BNP Paribas expects that in addition to a hike in CRR, the central bank may also look at issuing market stabilisation bonds. These bonds were introduced a few years ago where the sole purpose of raising funds was to impound liquidity. Analysts feel that MSS will also be a good instrument when the capital market are readying themselves for fresh inflows in the coming months. Foreign funds poured close to $16 billion in 2009 in the Indian share market, with analysts expecting a encore in 2010.

According to the central bank’s website, the total outstanding balance under the MSS stood at Rs 7,737 crore as on January 8, 2010, below a self-imposed limit of Rs 2.48 lakh crore. Although the stock market indices have dipped in recent days, the benchmark 10-year bonds have stayed flat, with yields at their lowest in six weeks, indicating its expectation of no changes in policy rates. The yield on the 6.35% bond due January 2020 ended unchanged at 7.55% on Thursday.

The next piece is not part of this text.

Computed values

* LiBGeO4(100) surface [I-4, No. 82], 11.4 Å film: RPBE (remark: doubtful: it includes the strain energy of another functional's geometry) surface energy σ 1.42 J m⁻²
* GaAlAsSb [P3m1], (11-20) surface, 6.3 Å film: PET-OMAD-S (machine-learned potential) surface energy σ 0.53 J m⁻²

First-principles data

HSE06 gives a neutral Ni antisite on the vanadium site in NiV₂F₁₂ (space group P-1, no. 2) (45 atoms per supercell, pure elements as reference) (remark: doubtful: it includes the strain energy of another functional's geometry) a formation energy of 10.20 eV.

An index measuring wholesale food prices increased 17.4% in the week to January 16 from a year earlier, following a 16.81% gain the previous week, commerce ministry data published on Thursday showed. This may lead the central bank to give out a hawkish tone on inflation, many bankers said.

Close on the heels of the food inflation numbers, the central bank on Thursday said inflation has emerged as a ‘major concern’ amid strengthening consumer demand.

“In India, recovery has coincided with a significant build-up of inflationary pressures,” RBI said in its report on the economy. Some bankers are also expecting the central bank to announce the operationalisation of securitisation guidelines it issued last quarter. RBI could also announce plans to introduce exchange-traded currency options, announce the next step in the reform of the corporate bond market, said some market watchers said.